Wednesday, September 24, 2008

Six memos

Italo Calvino, the famed Italian storyteller, died in 1985, just before he was to deliver the Charles Eliot Norton Lectures at Harvard. He had writen five of the six lectures he proposed to give. The title of the series: Six Memos for the Next Millennium. Each lecture was devoted to one of the qualities Calvino believed literature should aspire to. Lightness. Quickness. Exactitude. Visibility. Multiplicity. Consistency.

Qualities, perhaps, we could all aspire to.

Lightness. The opposite of the heaviness that tries to drag us all down. Wit. A spring in one's step. Playfulness. Not taking oneself too seriously.

Quickness. A certain deftness in combining thought and action. Nimbleness. Agility. Mercury with winged feet who outpaces gloomy Saturn.

Exactitude. A concern for precise, apt expression. Clarity. Simplicity. Respect for facts.

Visibility. The visible imagination as an instrument for knowing the world and oneself. By extension, honoring the senses as a way of discovering the world as it is, not as we wish it to be. Description as revelation.

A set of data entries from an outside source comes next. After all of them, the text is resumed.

Crystal	Space group	Theory	Result
Cl2I2Tc	#71	r²SCAN+rVV10	hole effective mass along the b axis 1.1 mₑ; hole mass along the a-axis 2.9 mₑ; m*h,∥c 3.0 mₑ
BiO6SbTe	#163	r²SCAN	mh (∥ ab) 1.6 mₑ; m*h,∥c 0.84 mₑ
Ba2YFeO5	P21/c	r²SCAN+U	hole effective mass along the b axis 13 mₑ; effective hole mass along a direction tilted 3° from the c axis 20 mₑ; hole effective mass at 3° from the normal to the bc plane 31 mₑ
CH3N5OZn	#57	r²SCAN+rVV10	m*h,∥c 2.1 mₑ; hole mass along the a-axis 6.6 mₑ; hole effective mass along the b axis 28 mₑ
Computed values

crystal & system & method & remark & lower limit of log10 of the uptake rate on H-covered Ru over that on SiO2 (150 °C) & lower limit of log10 of the uptake rate on H-covered Ru over that on SiO2 (250 °C) & upper limit of log10 of the uptake rate on H-covered Ru over that on SiO2 (150 °C) & upper limit of log10 of the uptake rate on H-covered Ru over that on SiO2 (250 °C) \\
\hline
Ru(0001), with a full layer of H in fcc hollows versus amorphous SiO2 with 4.1 OH per nm² & initial uptake of HfCl4 after the inhibitor (dimethylamino)trimethylsilane (100 Pa; a full layer wherever it stays), precursor at 10 Pa & transition-state theory on optB88-vdW//r2SCAN+rVV10 (no better than guessing on published processes) & r2SCAN+rVV10 missed its lab check on sticking probabilities; first steps on ideal surfaces, not a film's selectivity; one patch of a glass that a learned potential made; the limits are for a further step that takes 1 s or no time; the slab has a lower form; this approach missed its lab check on selectivity; uptake on SiO2 may be too high & -5.2 & -6.5 & -0.1 & 0.1 \\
We ran HSE03 on a two-dimensional (2D) nanosheet of monoclinic Mo4ReS8Se2 (Cm, No. 8) (1-layer-thick film) and found that its work function is 4.09 eV. We ran HSE06 on the (100) surface of tetragonal ZrPt7Si2 (I4/mmm, No. 139) (d_slab = 7.9 Å) and found that its work function is 4.92 eV.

Computed values

1. dried non-crystalline SiO2 with strained, surface-exposed Si and free OH at an areal density of 1.4 nm⁻², surface Si atom (bonded to 4 O; 2.3 Å below the adsorbate-free surface's top heavy atom) beside intact adsorbed TaCl5, coverage 0.69 per nm²: r2SCAN on r2SCAN+rVV10 geometries (remark: one small patch, and a learned potential made the glass; the surface is metastable, as it has a lower form; at best metastable, as a reacted form is lower; a bond of the surface opens) Bader charge of Si (ground state) 3.20 e, Bader charge of Si (with the core hole, counting its charge) 3.38 e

Multiplicity. The infinite possibilities of language. But also the infinite contingencies of the universe itself. The way every little thing contains the whole. The way everything is related to everything else. The artist seeks to contain the infinite in the finite -- an impossibility, of course, but to the extent that the artist succeeds, we are lifted by the art.

Consistency. We can only guess what Calvino had in mind.

He concludes with an observation about literature and science: "Literature remains alive only if we set ourselves immeasurable goals, far beyond hope of achievement. Only if poets and writers set themselves tasks that no one else dares imagine will literature continue to have a function. Since science has begun to distrust general explanations and solutions that are not sectorial and specialized, the grand challenge for literature is to be capable of weaving together the various branches of knowledge, the various 'codes,' into a manifold and multifaceted vision of the world."